= WHAT TO DO =
Print out the data below in full, exactly as written.

= GIVEN MATERIAL =
....................

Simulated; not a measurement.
{"formula": "C10H4Br2N4S4", "space_group": "P2_1/c", "property": "effective masses", "method": {"name": "r²SCAN+rVV10 without spin–orbit coupling or phonons, as the bare bands' conductivity masses, averaged over each edge's carriers at 300 K", "program": "The DFT code and BoltzTraP2 26.3.1", "known_error": "We have no test on crystals of molecules, whose masses depend strongly on the functional, and whose real carriers often hop as small polarons."}, "notes": ["A carrier's mass is the harmonic mean over directions.", "The distance to the next band is the least at one k-point, among the states within 0.1 eV of the edge.", "Values are capped at 50 mₑ. A heavier mass is only rough, and the interpolation's noise can make it far too light.", "Coordinates of k are in the reciprocal axes of the conventional cell."], "caution": "The crystal's structure or ground state is in some doubt; see the notes after the results.", "values": {"electron_mass_mₑ": 1.9, "electron_masses_by_direction_mₑ": {"along c": 0.98, "along b": 1.9, "normal to the bc plane": "over 50"}, "electron_density_of_states_mass_mₑ": 2.8, "effective_density_of_conduction_states_at_300_K_per_cm3": 1.2e+20, "conduction_bottom_at": "Γ", "distance_to_the_next_conduction_band_eV": 0.35, "hole_mass_mₑ": 1.4, "hole_masses_by_direction_mₑ": {"along b": 0.79, "at 11° from the normal to the bc plane": 1.1, "at 11° from c": 48}, "hole_density_of_states_mass_mₑ": 2.5, "effective_density_of_valence_states_at_300_K_per_cm3": 9.7e+19, "valence_top_at": "zone-boundary point k = (0.5, 0, 0)", "distance_to_the_next_valence_band_eV": 0.0}, "structure": {"cell": {"a": 11.271, "b": 6.08, "c": 10.937, "beta": 108.85}, "sites": [["C", "4e", 0.1168, 0.2408, 0.0097], ["C", "4e", 0.2046, 0.0795, 0.5164], ["C", "4e", 0.2771, 0.0412, 0.4388], ["C", "4e", 0.3393, 0.7449, 0.0826], ["C", "4e", 0.3552, 0.6453, 0.9768], ["H", "4e", 0.2744, 0.147, 0.3584], ["H", "4e", 0.4206, 0.7024, 0.9302], ["N", "4e", 0.0645, 0.2409, 0.1023], ["N", "4e", 0.1027, 0.1017, 0.9129], ["S", "4e", 0.0308, 0.6094, 0.3489], ["S", "4e", 0.2309, 0.615, 0.1375], ["Br", "4e", 0.4252, 0.508, 0.6695]], "relaxed_in": "r²SCAN+rVV10", "starting_structure": "a measured one from the Crystallography Open Database"}, "ground_state": {"method": "r²SCAN+rVV10", "program": "dft", "energy_above_hull_meV_per_atom": 381, "magnetic_order": "none"}, "notes_on_the_results": {"notes": ["The conduction band comes within 0.02 eV of its bottom at the zone-boundary point k = (0.5, 0, 0) too.", "Electrons, whose edge lies at Γ: 0.98 mₑ along c, 1.89 along b and 840 normal to the bc plane, with a harmonic mean of 1.94. Their band comes within 0.02 eV of that edge at the zone-boundary point k = (0.5, 0, 0), where the gap counts as direct. Their density-of-states mass, with all bands and valleys, is 2.80 mₑ. At the edge's own wavevector, the next band lies 0.54 eV higher. Among the states within 0.1 eV of the edge, that vertical distance falls to about 0.35 eV.", "The remaining notes are on the crystal's structure and ground state.", "In our tests on crystals of molecules, so narrow a gap in r²SCAN+rVV10 was typically 25 to 40% narrower than HSE06's, which may itself be too narrow."]}, "run_times": {"this_property": ["r²SCAN+rVV10 single point with band energies, 6 runs (48 atoms, 18 k-points): from 13 s (bands at 28 k-points) to 86 s (bands at 254 k-points) on 16 vCPUs, summing to 4.1 min.", "BoltzTraP2, band interpolation and Boltzmann transport (48 atoms, 5 bands, 558 irreducible k-points): 10 s on 4 vCPUs (Intel Xeon).", "Together these used 66 vCPU-minutes."]}}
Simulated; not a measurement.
{"formula": "ScZr2Ir2", "space_group": "Cmcm", "property": "magnetic ground state among collinear orders", "method": {"name": "r²SCAN", "program": "dft", "known_error": "On metals with no moment on V to Ni or in an f shell in our tests, it told rightly whether a magnet has a net moment or is an antiferromagnet in 4 of 7, gave moments to 7 of 18 that have no magnetic order, and made weak magnets' moments several times too large. Its competing phases and elements may have used any of our builds. Put on one zero, their energies agreed within 0.13 meV per atom in nine of ten, but about one magnetic run in fifty ended in another state."}, "notes": ["The moments are spins alone, and a site's is that within a sphere whose radius is about 0.4 of its atom's shortest bond.", "A label such as Zr1 counts that element's sites, in the structure's order.", "The values with spin–orbit coupling rest on a further run, with no atom moved and the spins started along c. All the others leave it out."], "caution": "Some of these results are doubtful; see the notes after them.", "structure": {"cell": {"a": 3.424, "b": 23.229, "c": 4.608}, "sites": [["Sc", "4c", 0, 0.1438, 0.25], ["Zr", "4c", 0, 0.7585, 0.25], ["Zr", "4c", 0, 0.9504, 0.25], ["Ir", "4c", 0, 0.3557, 0.25], ["Ir", "4c", 0, 0.5465, 0.25]], "relaxed_in": "r²SCAN", "starting_structure": "a calculated one from the Alexandria database"}, "values": {"magnetic_order": "ferromagnetic", "kind_of_order_is_decided_in_this_method": false, "net_moment_μB_per_formula_unit": 0.3, "magnetisation_T": 0.038, "site_moments_μB": {"Zr1": 0.2}, "spin_polarisation_at_fermi_level_percent": -10, "with_spin_orbit": {"sizes_of_spin_moments_μB": {"Zr": {"from": 0.0, "to": 0.2}}, "net_spin_moment_μB_per_formula_unit": 0.28}, "without_it_on_the_same_k_points": {"sizes_of_spin_moments_μB": {"Zr": {"from": 0.0, "to": 0.2}}, "net_spin_moment_μB_per_formula_unit": 0.28}, "list_of_orders": [{"order": "spins opposed in all of the Zr1–Zr1 pairs at 11.45 Å", "energy_meV_per_magnetic_atom": -0.2}, {"order": "parallel spins", "energy_meV_per_magnetic_atom": 0}, {"order": "no moments", "energy_meV_per_magnetic_atom": 12.7}]}, "ground_state": {"method": "r²SCAN", "program": "dft", "energy_above_hull_meV_per_atom": 105}, "notes_on_the_results": {"notes": ["By their coarse meshes of k-points, the list's energies can be several meV off.", "The polarisation is averaged over about 0.1 eV, and is negative since it favours the minority spin.", "The magnetic order is undecided, since the lowest states are too close to rank with confidence. The values are for one of them. DFT often gives a metal weak moments that the real one lacks, so this one's may not be real.", "No state is clearly lower than this one, of those found from nine collinear starts. The list's distances and energies, per magnetic atom, are from rougher runs with fewer k-points, on the structure relaxed from parallel spins. With the full k-points, and relaxed only where that promised a gain, the best other state lies 0.2 meV per magnetic atom lower. That is so slight that parallel spins are shown by convention. The atoms that count as magnetic here are half of the Zr."]}}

....................

= RESPONSE BELOW =
Simulated; not a measurement.
{"formula": "C10H4Br2N4S4", "space_group": "P2_1/c", "property": "effective masses", "method": {"name": "r²SCAN+rVV10 without spin–orbit coupling or phonons, as the bare bands' conductivity masses, averaged over each edge's carriers at 300 K", "program": "The DFT code and BoltzTraP2 26.3.1", "known_error": "We have no test on crystals of molecules, whose masses depend strongly on the functional, and whose real carriers often hop as small polarons."}, "notes": ["A carrier's mass is the harmonic mean over directions.", "The distance to the next band is the least at one k-point, among the states within 0.1 eV of the edge.", "Values are capped at 50 mₑ. A heavier mass is only rough, and the interpolation's noise can make it far too light.", "Coordinates of k are in the reciprocal axes of the conventional cell."], "caution": "The crystal's structure or ground state is in some doubt; see the notes after the results.", "values": {"electron_mass_mₑ": 1.9, "electron_masses_by_direction_mₑ": {"along c": 0.98, "along b": 1.9, "normal to the bc plane": "over 50"}, "electron_density_of_states_mass_mₑ": 2.8, "effective_density_of_conduction_states_at_300_K_per_cm3": 1.2e+20, "conduction_bottom_at": "Γ", "distance_to_the_next_conduction_band_eV": 0.35, "hole_mass_mₑ": 1.4, "hole_masses_by_direction_mₑ": {"along b": 0.79, "at 11° from the normal to the bc plane": 1.1, "at 11° from c": 48}, "hole_density_of_states_mass_mₑ": 2.5, "effective_density_of_valence_states_at_300_K_per_cm3": 9.7e+19, "valence_top_at": "zone-boundary point k = (0.5, 0, 0)", "distance_to_the_next_valence_band_eV": 0.0}, "structure": {"cell": {"a": 11.271, "b": 6.08, "c": 10.937, "beta": 108.85}, "sites": [["C", "4e", 0.1168, 0.2408, 0.0097], ["C", "4e", 0.2046, 0.0795, 0.5164], ["C", "4e", 0.2771, 0.0412, 0.4388], ["C", "4e", 0.3393, 0.7449, 0.0826], ["C", "4e", 0.3552, 0.6453, 0.9768], ["H", "4e", 0.2744, 0.147, 0.3584], ["H", "4e", 0.4206, 0.7024, 0.9302], ["N", "4e", 0.0645, 0.2409, 0.1023], ["N", "4e", 0.1027, 0.1017, 0.9129], ["S", "4e", 0.0308, 0.6094, 0.3489], ["S", "4e", 0.2309, 0.615, 0.1375], ["Br", "4e", 0.4252, 0.508, 0.6695]], "relaxed_in": "r²SCAN+rVV10", "starting_structure": "a measured one from the Crystallography Open Database"}, "ground_state": {"method": "r²SCAN+rVV10", "program": "dft", "energy_above_hull_meV_per_atom": 381, "magnetic_order": "none"}, "notes_on_the_results": {"notes": ["The conduction band comes within 0.02 eV of its bottom at the zone-boundary point k = (0.5, 0, 0) too.", "Electrons, whose edge lies at Γ: 0.98 mₑ along c, 1.89 along b and 840 normal to the bc plane, with a harmonic mean of 1.94. Their band comes within 0.02 eV of that edge at the zone-boundary point k = (0.5, 0, 0), where the gap counts as direct. Their density-of-states mass, with all bands and valleys, is 2.80 mₑ. At the edge's own wavevector, the next band lies 0.54 eV higher. Among the states within 0.1 eV of the edge, that vertical distance falls to about 0.35 eV.", "The remaining notes are on the crystal's structure and ground state.", "In our tests on crystals of molecules, so narrow a gap in r²SCAN+rVV10 was typically 25 to 40% narrower than HSE06's, which may itself be too narrow."]}, "run_times": {"this_property": ["r²SCAN+rVV10 single point with band energies, 6 runs (48 atoms, 18 k-points): from 13 s (bands at 28 k-points) to 86 s (bands at 254 k-points) on 16 vCPUs, summing to 4.1 min.", "BoltzTraP2, band interpolation and Boltzmann transport (48 atoms, 5 bands, 558 irreducible k-points): 10 s on 4 vCPUs (Intel Xeon).", "Together these used 66 vCPU-minutes."]}}
Simulated; not a measurement.
{"formula": "ScZr2Ir2", "space_group": "Cmcm", "property": "magnetic ground state among collinear orders", "method": {"name": "r²SCAN", "program": "dft", "known_error": "On metals with no moment on V to Ni or in an f shell in our tests, it told rightly whether a magnet has a net moment or is an antiferromagnet in 4 of 7, gave moments to 7 of 18 that have no magnetic order, and made weak magnets' moments several times too large. Its competing phases and elements may have used any of our builds. Put on one zero, their energies agreed within 0.13 meV per atom in nine of ten, but about one magnetic run in fifty ended in another state."}, "notes": ["The moments are spins alone, and a site's is that within a sphere whose radius is about 0.4 of its atom's shortest bond.", "A label such as Zr1 counts that element's sites, in the structure's order.", "The values with spin–orbit coupling rest on a further run, with no atom moved and the spins started along c. All the others leave it out."], "caution": "Some of these results are doubtful; see the notes after them.", "structure": {"cell": {"a": 3.424, "b": 23.229, "c": 4.608}, "sites": [["Sc", "4c", 0, 0.1438, 0.25], ["Zr", "4c", 0, 0.7585, 0.25], ["Zr", "4c", 0, 0.9504, 0.25], ["Ir", "4c", 0, 0.3557, 0.25], ["Ir", "4c", 0, 0.5465, 0.25]], "relaxed_in": "r²SCAN", "starting_structure": "a calculated one from the Alexandria database"}, "values": {"magnetic_order": "ferromagnetic", "kind_of_order_is_decided_in_this_method": false, "net_moment_μB_per_formula_unit": 0.3, "magnetisation_T": 0.038, "site_moments_μB": {"Zr1": 0.2}, "spin_polarisation_at_fermi_level_percent": -10, "with_spin_orbit": {"sizes_of_spin_moments_μB": {"Zr": {"from": 0.0, "to": 0.2}}, "net_spin_moment_μB_per_formula_unit": 0.28}, "without_it_on_the_same_k_points": {"sizes_of_spin_moments_μB": {"Zr": {"from": 0.0, "to": 0.2}}, "net_spin_moment_μB_per_formula_unit": 0.28}, "list_of_orders": [{"order": "spins opposed in all of the Zr1–Zr1 pairs at 11.45 Å", "energy_meV_per_magnetic_atom": -0.2}, {"order": "parallel spins", "energy_meV_per_magnetic_atom": 0}, {"order": "no moments", "energy_meV_per_magnetic_atom": 12.7}]}, "ground_state": {"method": "r²SCAN", "program": "dft", "energy_above_hull_meV_per_atom": 105}, "notes_on_the_results": {"notes": ["By their coarse meshes of k-points, the list's energies can be several meV off.", "The polarisation is averaged over about 0.1 eV, and is negative since it favours the minority spin.", "The magnetic order is undecided, since the lowest states are too close to rank with confidence. The values are for one of them. DFT often gives a metal weak moments that the real one lacks, so this one's may not be real.", "No state is clearly lower than this one, of those found from nine collinear starts. The list's distances and energies, per magnetic atom, are from rougher runs with fewer k-points, on the structure relaxed from parallel spins. With the full k-points, and relaxed only where that promised a gain, the best other state lies 0.2 meV per magnetic atom lower. That is so slight that parallel spins are shown by convention. The atoms that count as magnetic here are half of the Zr."]}}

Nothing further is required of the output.